A provost who recently forced out an SNP councillor and replaced her in the civic role has been reported to the Standards Commission after making a comment about moslems during a hearing into an application for a pub licence.
A provost who recently forced out an SNP councillor and replaced her in the civic role has been reported to the Standards Commission after making a comment about moslems during a hearing into an application for a pub licence.
Laurie Fraser was appointed provost in May by Labour councillor Sandy Park and Lib Dem Graham Marsden after the three had forced long standing SNP councillor Liz MacDonald to resign from the role.
The three said the reason for the change was that Mrs Macdonald, as a member of the opposition, was finding herself increasingly in conflict with both council policy and her colleagues locally who are members of the ruling administration.
Mrs MacDonald was removed from her position after she voiced her opposition to the possible closure of Nairn Swimming Pool. Hundreds of residents have since joined a Facebook campaign to reinstate her as Provost of Nairn.
The new furore erupted after her replacement Mr Fraser, an independent, objected to a planning application to turn Nairn County FC Social Club into a sports bar. The bar proposal attracted more than 150 letters of support, but Mr Fraser claimed a large number of them were from members of the former social club.

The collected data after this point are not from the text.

Computed values

Within PBE, the TaNbC2 (1 0 0) surface (C2/m, no. 12) (15.9 Å thick film) is found to have a computed bandgap energy of 0.00 eV. Within GW (G₀W₀@PBE), Al2TeSe (P-6m2, no. 187) is found to have a computed bandgap energy of 1.57 eV. IrPt3 (Pm-3m, no. 221) was studied in PBEsol, where its computed bandgap energy equals 0.00 eV. lead metastannate (PbSnO3) (R3c, no. 161) was studied in HSE06@PBE, where its computed bandgap energy equals 2.68 eV. In the lab, PbSnO3 (Fd-3m) shows a band gap of 2.8 eV (powder, UV-vis diffuse reflectance). chalcopyrite copper indium disulfide was studied in r2SCAN, where its computed bandgap energy equals 0.26 eV. When it is measured, the band gap is 1.5 eV (chalcopyrite). Within GLLB-SC, a two-dimensional crystal of PbHgSe2 (R3m, no. 160) (layer count 2) is found to have a computed bandgap energy of 0.45 eV. the InGa4PSb4 (0 1 0) surface (Cm, no. 8) (8.6 Å thick film) was studied in PBEsol+D3(BJ), where its computed bandgap energy equals 0.75 eV. the CrCoCu (1 0 0) surface (Imm2, no. 44) (6.2 Å thick film) was studied in optB88-vdW (remark: doubtful), where its computed bandgap energy equals 0.00 eV. Within HSE06, Hg3Zn3Te2SSe3 (P31m) is found to have a computed bandgap energy of 0.62 eV. Within SCAN, the BaBiO2Br (1 0 0) surface (I4mm, no. 107) (8.1 Å thick film) is found to have a computed bandgap energy of 2.27 eV. A (110)-cut slab of aluminium arsenide (AlAs) (approximately 12 Å thick, with Sb on the outermost As sites) was studied in r2SCAN, where its computed bandgap energy equals 0.72 eV. Al3InP2Sb2 (Cm, no. 8) was studied in PBE+D3, where its computed bandgap energy equals 0.83 eV. ScBiAl2O6 (R3) was studied in HSEsol, where its computed bandgap energy equals 4.13 eV. the Fe3NiB2 (1 1 0) surface (Fmm2, no. 42) (7.0 Å thick film) was studied in PBE, where its computed bandgap energy equals 0.00 eV. Within PBEsol, niobium hemicarbide (Nb2C) (P-3m1, no. 164) is found to have a computed bandgap energy of 0.00 eV. Experiment gives NbC0.5 (alloy, orthorhombic) a band gap of 0 eV (a metal, no gap). Within r2SCAN, SiC3O8 (C2, no. 5) is found to have a computed bandgap energy of 7.53 eV. CdAlCrS4 (Imma, no. 74) was studied in WC, where its computed bandgap energy equals 0.96 eV. the cubic zirconium(IV) carbide (0 0 1) surface (14.1 Å thick film) was studied in LDA, where its computed bandgap energy equals 0.00 eV. Within HSE06, the LiCuClBr (11-20) surface (P3m1, no. 156) (5.8 Å thick film) is found to have a computed bandgap energy of 4.19 eV. the MgZn2-type BaMg2 (10-10) surface (5.7 Å thick film) was studied in r2SCAN, where its computed bandgap energy equals 0.00 eV. Ge3Sn3N8 (P-6, no. 174) was studied in HSE06, where its computed bandgap energy equals 2.06 eV. Al2AsSb (P3m1, no. 156) was studied in HSE06@PBE, where its computed bandgap energy equals 0.86 eV. Within PBE, pilsenite (Bi4Te3) (R-3m, no. 166) is found to have a computed bandgap energy of 0.00 eV. Within PBE0@PBE, the (11-20) surface of BaSb2O6 (P-31m) (10.8 Å film) is found to have a computed bandgap energy of 4.63 eV.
{"formula": "L21 Fe2TiAl", "case": "(110)-oriented surface", "xc": "DFT-r2SCAN", "surface energy [J/m2]": 2.2}
{"formula": "VPd intermetallic", "sg": "#123", "xc": "DFT-PBEsol", "volume [Å³/atom]": 14}
{"formula": "Mg8AlSn7As16 (magnesium aluminum tin arsenide)", "sg": "#82", "xc": "DFT-r2SCAN", "energy of formation [eV/atom]": -0.4}
{"formula": "CaSmGa intermetallic", "sg": "#62", "xc": "DFT-r2SCAN", "volume [Å³/atom]": 27}
{"formula": "Pb16ZrTi7O32 (lead zirconium titanium oxide)", "sg": "#8", "xc": "r2SCANh", "theoretical band gap with spin-orbit coupling [eV]": 3.39, "density [g/cm³]": 7.02}
{"formula": "Y3Sc2Sb3 (yttrium scandium antimonide)", "sg": "#193", "xc": "DFT-r2SCAN", "net moment [μB/atom]": 0.2}
{"formula": "Cu2CoO5 (copper cobalt oxide)", "sg": "#15", "xc": "DFT-r2SCAN", "energy of formation [eV/atom]": -0.7}
{"formula": "SrMg4Ga2 intermetallic", "sg": "#65", "xc": "DFT-r2SCAN", "volume [Å³/atom]": 24}
{"formula": "Cu2CdGeSe3S", "sg": "#8", "case": "(001)-oriented surface", "xc": "r2SCAN+rVV10", "surface energy [J/m2]": 0.5}
{"formula": "LiTi2Ir3 intermetallic", "sg": "#164", "case": "(01-12)-oriented surface", "xc": "DFT-r2SCAN", "work function [eV]": 4.6}
{"formula": "Li16Tl15Zn16PdS32", "sg": "#1", "xc": "r2SCANh", "density [g/cm³]": 5.33, "energy above competing phases [meV/atom]": 56}
{"formula": "YCu2 intermetallic", "sg": "#74", "xc": "DFT-r2SCAN", "root-mean-square Fermi velocity [10⁵ m/s]": 4.64, "plasma frequency along a [eV]": 5.23, "plasma frequency along b [eV]": 3.47, "plasma frequency along c [eV]": 3.86}
{"formula": "Cu5Zn4Te3O18", "sg": "C2/c", "case": "neutral O vacancy, O-rich", "xc": "DFT-r2SCAN", "defect formation energy [eV]": 2.0}
{"formula": "YSb3Te6", "sg": "R3m", "xc": "r2SCAN+rVV10", "volume [Å³/atom]": 33}
{"formula": "In2GeSe", "sg": "I41/amd", "xc": "r2SCAN+rVV10", "energy of formation [eV/atom]": -0.2}
{"formula": "ZrTaN3 (zirconium tantalum nitride)", "sg": "#73", "xc": "DFT-r2SCAN", "density [g/cm³]": 8.49, "energy above competing phases [meV/atom]": -20, "cohesive energy [eV/atom]": 7.14}
{"formula": "SrCaYBiO6", "sg": "P21", "xc": "DFT-r2SCAN", "shear modulus [GPa]": 68, "Young's modulus [GPa]": 174}
{"formula": "C49 hafnium digermanide", "case": "(131)-oriented surface", "xc": "DFT-r2SCAN", "surface energy [J/m2]": 1.2}
{"formula": "β-Ta3Ge", "case": "(210)-oriented surface", "xc": "DFT-r2SCAN", "remark": "perhaps lowered by a distortion", "surface energy [J/m2]": 2.5}
{"formula": "Zr2CuSi2", "sg": "C2/m", "case": "(20-1) surface", "xc": "r2SCAN+rVV10", "surface energy [J/m2]": 2.3}
{"formula": "YAg3Cl6 (yttrium silver chloride)", "sg": "#148", "xc": "DFT-r2SCAN", "net moment [μB/atom]": 0.0}
{"formula": "ZrBeB (zirconium beryllium boride)", "sg": "#187", "xc": "DFT-r2SCAN", "bulk modulus [GPa]": 177}
{"formula": "LiZn2AlSe4 (lithium zinc aluminum selenide)", "sg": "#121", "xc": "r2SCAN+rVV10", "volume [Å³/atom]": 23}
{"formula": "perovskite HoVO3", "xc": "r2SCAN+rVV10", "energy of formation [eV/atom]": -3.4}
First-principles data

formula; symmetry; system; theory; calculated band gap [eV]
monoclinic KNaTl2Cl4; P2/m, #10; -; HISS+SOC; 4.18
TaNbMoRh; P4mm; -; HSE06; 0.00
cubic TiNiCo4; F-43m, #216; -; optB88-vdW; 0.00
rhombohedral MoS2; -; uniaxial strain ∥ [0001]: +1%; HSE06+D3(BJ); 1.48
orthorhombic MgZnSSe; Pmm2, #25; -; evGW0@r²SCAN; 3.83
monoclinic PtAu3; C2/m, #12; +2.4% (001) biaxial strain; HSE06; 0.00
rhombohedral KRhSe2; R-3m, #166; -; HSE06; 1.82
hexagonal TiS; P-6m2, #187; -; rVV10; 0.00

Fellow councillors then heard him say: “One or two of them are actually Moslems.”
Mr Fraser was immediately interrupted and asked to sit down by the committee chairman, he then apologised repeatedly for what he had just said.
Local resident Chris Mackinnon, 37, of Murray Terrace, Inverness, saw the debate on a Highland Council webcast and plans to make an official complaint to the council. He claims Mr Fraser’s comment “was of a defamatory nature on a matter of supporters’ race”.
Mr Mackinnon said: “Councillor Fraser is at the forefront of the Nairn community and should conduct himself in a more appropriate manner.”
Mr Fraser has sent a letter of apology to the council’s chief executive, he said: “I flipped and lost my temper because I wasn’t given a vote as a local member.”
It is understood that two e-mails of complaint have been received about Mr Fraser’s comments.
Councillor John Finnie, the SNP opposition leader on the council, has written to the Standards Commission calling for an investigation.
Mr Finnie, who is a former member of Grampian Racial Equality Council, said: “I was shocked that Councillor Fraser, an elected representative of our multicultural Highlands, would think it appropriate to comment in the offensive way he did.”
In his letter to the Standards Commission, Mr Finnie says: “I wish to formally complain about what I consider to be a racist comment made by Councillor Laurie Fraser at the meeting of the Inverness, Nairn, Badenoch and Strathspey planning applications committee.”